Friday, 18 December 2015
Poster Hall (Moscone South)
Gerald Osborn, University of Calgary, Calgary, AB, Canada, Sydney Mohr, University of Alberta, Edmonton, AB, Canada and Chuck Blay, Teok Investigations, Poipu, HI, United States
Abstract:
Precipitous sea cliffs on the northwest side of Kauai, sculpted into deep bedrock gullies and sharp divides, are known as “Na Pali”, Hawaiian for “the cliffs”, and are commonly referred to as fluted cliffs. Rising 500 m above the coast, they constitute some of the most dramatic scenery on planet Earth and are a world famous tourist attraction. After the discovery of flank collapses on some Hawaiian volcanoes the great Na Pali escarpment was hypothesized to have been generated by a megalandslide, but bathymetric data show the shallow submarine shelf off the Na Pali coast bears no landslide deposits. It is likely that wave erosion at the base of the local thin-bedded lavas, particularly in winter, is responsible for the escarpment.

 Superimposed on the escarpment are the deep gullies, or grooves, and divides, which constitute drainage networks that happen to be developed on very steep slopes. Networks are poorly developed on relatively young parts of the escarpment and well developed on older parts, which feature coalescing tributaries and very deep gullies. In most cases gullies shallow going upslope, and many fade out completely just below drainage divides, just like in drainage networks developed on more gently sloping landscapes.

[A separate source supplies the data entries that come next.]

Relaxed structures from a DFT study of a free-standing (011) film of 12 cation layers cut from polar orthorhombic (Pca21) ZrO2; polar axis c, with 3 H2O taken up on each face and 1 × (H⁺ taken off on the positive face and H⁺ added on the negative face) per 38 Å² cell

They can include metastable forms, forms that only their symmetry keeps from distorting, and reference structures, such as a clean host or a free molecule. Many lattices were held, and may come from another functional. Learned potentials proposed many of the starting structures, and made any amorphous part.

A film (12 H, 54 O and 24 Zr atoms), relaxed in r2SCAN+rVV10:
90
Lattice="5.2732 0 0 0 7.1749 0 0 0 39.2" pbc="T T F"
H 5.031 3.383 6.997
O 5.206 3.896 7.787
H 4.756 5.44 7.787
O 4.465 6.363 8.056
H 3.471 6.375 8.18
H 2.359 0.535 8.564
O 1.979 6.826 8.7
H 2.762 4.533 9.118
O 4.044 1.597 9.52
Zr 0.223 0.094 9.774
O 1.33 1.929 9.809
Zr 5.206 3.371 9.763
O 3.221 4.323 9.94
O 0.659 5.175 10.398
Zr 2.824 1.703 11.292
O 3.965 6.941 11.299
O 1.33 0.145 11.636
Zr 2.396 5.422 11.593
O 4.554 2.809 11.734
O 1.903 3.362 12.181
O 3.851 5.176 13.142
Zr 5.045 7.079 13.203
O 3.277 1.024 13.422
Zr 0.165 3.59 13.377
O 1.224 5.486 13.416
O 0.644 1.56 14.019
O 4.022 3.374 14.949
Zr 2.796 5.25 15.015
Zr 2.458 1.77 15.117
O 1.395 3.662 15.224
O 4.576 6.424 15.227
O 1.946 6.938 15.773
O 3.857 1.569 16.73
Zr 5.099 3.44 16.806
Zr 0.156 7.157 16.921
O 1.221 1.851 17.018
O 3.322 4.632 17.029
O 0.678 5.141 17.548
O 4.035 6.946 18.525
Zr 2.791 1.642 18.587
Zr 2.461 5.354 18.718
O 1.398 0.048 18.81
O 4.571 2.827 18.82
O 1.938 3.34 19.337
O 3.859 5.143 20.318
Zr 5.102 7.017 20.382
Zr 0.159 3.548 20.513
O 3.325 1.031 20.609
O 1.221 5.42 20.605
O 0.685 1.536 21.133
O 4.044 3.345 22.117
Zr 2.794 5.211 22.174
Zr 2.471 1.75 22.303
O 1.406 3.615 22.397
O 4.569 6.406 22.401
O 1.944 6.911 22.92
O 3.86 1.551 23.91
Zr 5.107 3.405 23.986
Zr 0.16 7.127 24.085
O 1.226 1.816 24.19
O 3.324 4.589 24.199
O 0.684 5.113 24.706
O 4.029 6.911 25.671
Zr 2.795 1.624 25.771
Zr 2.457 5.311 25.871
O 1.398 0.008 25.976
O 4.584 2.782 26.021
O 1.937 3.32 26.52
O 3.893 5.119 27.457
Zr 5.099 6.991 27.513
O 3.335 0.959 27.77
Zr 0.141 3.494 27.768
O 1.242 5.399 27.818
O 0.719 1.478 28.296
O 3.92 3.258 29.208
Zr 2.8 5.047 29.254
Zr 2.47 1.74 29.444
O 1.422 3.543 29.588
O 4.504 6.385 29.556
H 5.265 6.495 30.15
O 1.859 6.849 30.154
H 0.374 3.436 30.999
H 2.255 6.824 31.035
O 3.044 1.794 31.437
O 3.075 4.813 31.527
H 3.98 4.388 31.713
H 4.577 2.651 31.794
H 2.456 4.125 31.819
O 5.219 3.394 31.883
H 2.554 1.486 32.203

A film (12 H, 54 O and 24 Zr atoms), relaxed in r2SCAN+rVV10:
90
Lattice="5.2732 0 0 0 7.1749 0 0 0 38.9" pbc="T T F"
H 5.065 3.374 6.995
O 5.243 3.89 7.782
H 4.8 5.433 7.775
O 4.509 6.358 8.04
H 3.516 6.369 8.163
H 2.402 0.526 8.557
O 2.021 6.818 8.692
H 2.808 4.532 9.107
O 4.084 1.591 9.51
Zr 0.261 0.087 9.762
O 1.371 1.921 9.797
Zr 5.249 3.364 9.758
O 3.261 4.317 9.931
O 0.695 5.171 10.388
Zr 2.862 1.697 11.283
O 4.002 6.935 11.29
O 1.367 0.139 11.626
Zr 2.432 5.416 11.58
O 4.589 2.802 11.725
O 1.935 3.356 12.17
O 3.882 5.169 13.132
Zr 5.079 7.072 13.191
O 3.308 1.019 13.412
Zr 0.195 3.586 13.369
O 1.255 5.48 13.405
O 0.672 1.555 14.008
O 4.048 3.368 14.939
Zr 2.821 5.245 15.005
Zr 2.483 1.763 15.105
O 1.421 3.656 15.214
O 4.601 6.419 15.215
O 1.968 6.932 15.763
O 3.876 1.563 16.722
Zr 5.118 3.433 16.797
Zr 0.175 7.152 16.912
O 1.24 1.845 17.008
O 3.342 4.628 17.019
O 0.697 5.135 17.536
O 4.051 6.94 18.516
Zr 2.806 1.636 18.579
Zr 2.476 5.347 18.707
O 1.414 0.041 18.802
O 4.587 2.822 18.811
O 1.952 3.334 19.327
O 3.872 5.136 20.31
Zr 5.115 7.01 20.373
Zr 0.171 3.542 20.505
O 3.339 1.027 20.601
O 1.233 5.412 20.596
O 0.698 1.53 21.124
O 4.056 3.338 22.111
Zr 2.806 5.204 22.166
Zr 2.482 1.743 22.296
O 1.418 3.609 22.39
O 4.581 6.4 22.391
O 1.955 6.905 22.91
O 3.87 1.544 23.905
Zr 5.118 3.398 23.979
Zr 0.17 7.122 24.073
O 1.237 1.808 24.182
O 3.34 4.588 24.192
O 0.702 5.107 24.695
O 4.042 6.903 25.665
Zr 2.807 1.613 25.772
Zr 2.464 5.303 25.865
O 1.405 0.003 25.964
O 4.597 2.775 26.011
O 1.961 3.313 26.503
O 3.918 5.131 27.474
Zr 5.118 6.986 27.495
O 3.332 0.928 27.781
Zr 0.158 3.477 27.758
O 1.239 5.383 27.787
O 0.714 1.465 28.277
O 3.936 3.212 29.155
Zr 2.83 5.018 29.232
Zr 2.454 1.714 29.461
O 1.463 3.565 29.549
O 4.613 6.356 29.651
H 1.036 6.638 30.123
O 2.007 6.78 30.096
H 4.353 7.069 30.262
H 0.877 2.826 31.132
O 3.644 1.53 31.221
H 5.253 1.618 31.37
O 0.94 1.891 31.396
H 3.542 3.492 31.514
O 3.346 4.457 31.499
H 4.178 4.893 31.716
H 3.133 1.082 31.905

A film (12 H, 54 O and 24 Zr atoms), relaxed in r2SCAN+rVV10:
90
Lattice="5.2732 0 0 0 7.1749 0 0 0 38.7" pbc="T T F"
H 0.308 3.423 7.017
H 4.49 5.654 7.553
O 0.296 4.048 7.747
H 1.307 5.649 7.652
O 1.545 6.587 7.832
H 2.558 6.626 7.854
O 4.106 6.386 8.069
H 3.494 5.049 9.035
O 4.118 1.705 9.336
Zr 0.141 0.104 9.447
O 1.41 1.785 9.436
Zr 0.141 3.371 9.707
O 3.397 4.404 9.774
O 0.728 5.295 10.125
Zr 2.834 1.687 10.986
O 3.953 6.961 11.027
Zr 2.406 5.446 11.34
O 1.328 0.176 11.383
O 4.5 2.796 11.588
O 1.746 3.376 11.674
O 3.864 5.172 12.905
Zr 5.065 7.093 12.934
O 3.284 1.003 13.196
Zr 0.163 3.597 13.164
O 1.244 5.471 13.174
O 0.668 1.564 13.775
O 4.034 3.37 14.72
Zr 2.816 5.257 14.778
Zr 2.476 1.748 14.884
O 1.424 3.653 14.976
O 4.599 6.428 14.984
O 1.961 6.931 15.549
O 3.869 1.565 16.501
Zr 5.113 3.434 16.576
Zr 0.164 7.15 16.686
O 1.23 1.846 16.785
O 3.339 4.636 16.794
O 0.692 5.134 17.31
O 4.046 6.943 18.294
Zr 2.799 1.638 18.355
Zr 2.472 5.35 18.483
O 1.409 0.042 18.578
O 4.579 2.829 18.585
O 1.946 3.337 19.102
O 3.866 5.141 20.087
Zr 5.11 7.014 20.149
Zr 0.166 3.546 20.281
O 3.334 1.032 20.376
O 1.227 5.415 20.372
O 0.693 1.535 20.899
O 4.051 3.343 21.886
Zr 2.8 5.208 21.942
Zr 2.478 1.748 22.07
O 1.413 3.613 22.165
O 4.575 6.405 22.166
O 1.949 6.91 22.684
O 3.865 1.549 23.68
Zr 5.113 3.404 23.754
Zr 0.165 7.128 23.848
O 1.231 1.814 23.957
O 3.334 4.594 23.968
O 0.696 5.113 24.469
O 4.036 6.91 25.44
Zr 2.801 1.62 25.546
Zr 2.459 5.31 25.64
O 1.4 0.009 25.738
O 4.59 2.783 25.785
O 1.955 3.32 26.277
O 3.91 5.138 27.251
Zr 5.111 6.993 27.27
Zr 0.15 3.485 27.533
O 3.326 0.936 27.555
O 1.232 5.39 27.562
O 0.707 1.473 28.05
O 3.93 3.22 28.932
Zr 2.823 5.025 29.009
Zr 2.446 1.722 29.234
O 1.456 3.572 29.323
O 4.605 6.365 29.427
H 1.028 6.647 29.897
O 1.999 6.789 29.868
H 4.344 7.076 30.039
H 0.857 2.832 30.894
O 3.623 1.545 31.002
H 5.233 1.626 31.142
O 0.92 1.898 31.163
H 3.52 3.497 31.295
O 3.326 4.463 31.278
H 4.155 4.898 31.509
H 3.11 1.096 31.683

Relaxed structures: Ge

One point defect at a time was put into pure Ge: Ge vacancy (site 1 of 2); Ge vacancy (site 2 of 2). The perfect cell has 48 atoms. Its lattice was held, and the atoms relaxed.

Ge (P42/mnm), relaxed in r2SCAN:
{"group": "P4_2/mnm", "cell": {"a": 5.577, "c": 10.019}, "sites": [["Ge", "4d", 0, 0.5, 0.25], ["Ge", "8j", 0.1562, 0.8438, 0.1236]]}

Ge (P42/mnm), relaxed in PBEsol:
{"group": "P4_2/mnm", "cell": {"a": 5.578, "c": 10.016}, "sites": [["Ge", "4d", 0, 0.5, 0.25], ["Ge", "8j", 0.1561, 0.8439, 0.1237]]}

A neutral Ge vacancy (site 1 of 2) in Ge (P42/mnm), 48-atom cell, spin-polarized, relaxed in r2SCAN:
{"group": "I-4", "cell": {"a": 11.154, "c": 20.038}, "sites": [["Ge", "2b", 0, 0, 0.5], ["Ge", "2c", 0, 0.5, 0.25], ["Ge", "2d", 0, 0.5, 0.75], ["Ge", "4e", 0, 0, 0.2505], ["Ge", "4f", 0, 0.5, 0.5006], ["Ge", "8g", 0.0722, 0.8383, 0.9397], ["Ge", "8g", 0.0771, 0.3278, 0.4369], ["Ge", "8g", 0.0778, 0.8281, 0.3133], ["Ge", "8g", 0.078, 0.3287, 0.3133], ["Ge", "8g", 0.0782, 0.3272, 0.8143], ["Ge", "8g", 0.0793, 0.8284, 0.4367], ["Ge", "8g", 0.0794, 0.8301, 0.8146], ["Ge", "8g", 0.0801, 0.3258, 0.9376], ["Ge", "8g", 0.2468, 0.7491, 0.9991], ["Ge", "8g", 0.2493, 0.2504, 0.25]]}

A neutral Ge vacancy (site 1 of 2) in Ge (P42/mnm), 48-atom cell, spin-polarized, relaxed in PBEsol:
{"group": "I-4", "cell": {"a": 11.156, "c": 20.031}, "sites": [["Ge", "2b", 0, 0, 0.5], ["Ge", "2c", 0, 0.5, 0.25], ["Ge", "2d", 0, 0.5, 0.75], ["Ge", "4e", 0, 0, 0.2501], ["Ge", "4f", 0, 0.5, 0.5007], ["Ge", "8g", 0.0694, 0.8424, 0.9417], ["Ge", "8g", 0.0765, 0.3273, 0.4369], ["Ge", "8g", 0.0779, 0.8284, 0.3131], ["Ge", "8g", 0.0779, 0.3284, 0.3131], ["Ge", "8g", 0.0782, 0.327, 0.8144], ["Ge", "8g", 0.0791, 0.8309, 0.8158], ["Ge", "8g", 0.0801, 0.8287, 0.4365], ["Ge", "8g", 0.0805, 0.3252, 0.9378], ["Ge", "8g", 0.2456, 0.749, 0.9987], ["Ge", "8g", 0.2491, 0.2497, 0.2495]]}

A neutral Ge vacancy (site 2 of 2) in Ge (P42/mnm), 48-atom cell, relaxed in r2SCAN:
47
Lattice="0 11.1541 0 -11.1541 0 0 5.5771 5.5771 10.0191" pbc="T T T"
Ge -1.134 10.021 1.138
Ge -4.755 0.883 1.226
Ge -0.815 4.6 1.219
Ge -6.431 4.723 1.248
Ge -10.271 6.399 1.226
Ge -4.685 6.469 1.233
Ge -6.554 10.34 1.219
Ge 0.16 2.601 2.432
Ge -8.553 11.314 2.432
Ge -5.561 2.806 2.514
Ge -8.349 5.593 2.514
Ge -2.742 5.55 2.469
Ge 0.007 8.322 2.502
Ge -5.604 8.412 2.469
Ge -2.832 11.161 2.502
Ge -3.615 3.643 3.751
Ge 1.938 3.679 3.785
Ge -7.512 7.539 3.751
Ge -1.929 7.475 3.77
Ge -3.679 9.225 3.77
Ge 1.9 9.322 3.751
Ge -7.476 13.092 3.785
Ge -1.832 13.055 3.751
Ge -3.625 3.658 6.228
Ge -7.496 7.529 6.228
Ge 1.894 9.258 6.242
Ge -1.896 13.048 6.242
Ge 1.936 3.676 6.277
Ge -1.929 7.481 6.256
Ge -3.673 9.225 6.256
Ge -7.478 13.091 6.277
Ge -2.867 5.601 7.55
Ge 2.801 5.614 7.517
Ge -5.553 8.287 7.55
Ge -0.011 8.369 7.515
Ge -2.785 11.143 7.515
Ge 2.796 11.159 7.523
Ge 0.005 13.95 7.523
Ge -5.54 13.955 7.517
Ge 0.859 6.451 8.773
Ge -0.869 10.285 8.791
Ge 4.718 10.253 8.759
Ge -4.704 12.013 8.773
Ge 0.877 12.031 8.781
Ge -0.901 15.872 8.759
Ge 4.778 15.932 8.778
Ge -4.582 6.572 9.134

A neutral Ge vacancy (site 2 of 2) in Ge (P42/mnm), 48-atom cell, relaxed in PBEsol:
47
Lattice="0 11.1563 0 -11.1563 0 0 5.5782 5.5782 10.0155" pbc="T T T"
Ge -1.119 10.037 1.145
Ge -4.756 0.88 1.226
Ge -0.812 4.594 1.218
Ge -6.425 4.731 1.247
Ge -10.276 6.401 1.226
Ge -4.679 6.478 1.23
Ge -6.562 10.344 1.218
Ge 0.172 2.573 2.395
Ge -8.583 11.329 2.395
Ge -5.559 2.808 2.511
Ge -8.348 5.598 2.511
Ge -2.736 5.555 2.465
Ge 0.011 8.325 2.51
Ge -5.601 8.42 2.465
Ge -2.832 11.168 2.51
Ge 1.912 9.333 3.744
Ge -1.823 13.068 3.744
Ge -3.612 3.649 3.751
Ge 1.932 3.674 3.766
Ge -7.507 7.544 3.751
Ge -1.929 7.477 3.776
Ge -3.679 9.227 3.776
Ge -7.482 13.089 3.766
Ge -3.623 3.668 6.231
Ge -7.489 7.534 6.231
Ge 1.897 9.259 6.237
Ge -1.898 13.053 6.237
Ge 1.933 3.674 6.26
Ge -1.936 7.477 6.266
Ge -3.68 9.22 6.266
Ge -7.483 13.089 6.26
Ge 2.797 5.611 7.504
Ge -0.01 8.37 7.512
Ge -2.786 11.146 7.512
Ge 2.799 11.161 7.516
Ge -5.545 13.953 7.504
Ge 0.004 13.955 7.516
Ge -2.886 5.609 7.579
Ge -5.547 8.27 7.579
Ge 0.859 6.448 8.768
Ge -0.865 10.291 8.785
Ge 4.719 10.254 8.756
Ge -4.708 12.016 8.768
Ge 0.881 12.038 8.774
Ge -0.903 15.875 8.756
Ge 4.77 15.927 8.768
Ge -4.599 6.557 9.206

The drainage networks show that the basalts along this coast are relatively easily eroded by runoff.

 Rocks easily eroded by runoff generally do not stand in 500-m-high cliffs because they are not mechanically strong enough to resist failure and mass movement. The key to development of high fluted cliffs is a mix of mechanical strength and erodibiity, a combination whose rarity explains why analogs to the Na Pali cliffs are not found outside the Hawaiian Islands. The combination here is provided by basalt which is strong where unweathered but rotten and in some case completely decomposed close to the surface, courtesy of the Hawaiian climate. Weathering must proceed downward at about the same rate as removal of mass by runoff erosion, otherwise surface erosion would cease or mass movement would dismantle the cliffs. Steepness of the escarpment is in part maintained by wave erosion, but in valleys that have eroded headward back from the coast valley walls are just as steep as cliffs right on the coast. This suggests a type of pedimentation is at play, possibly aided by groundwater sapping.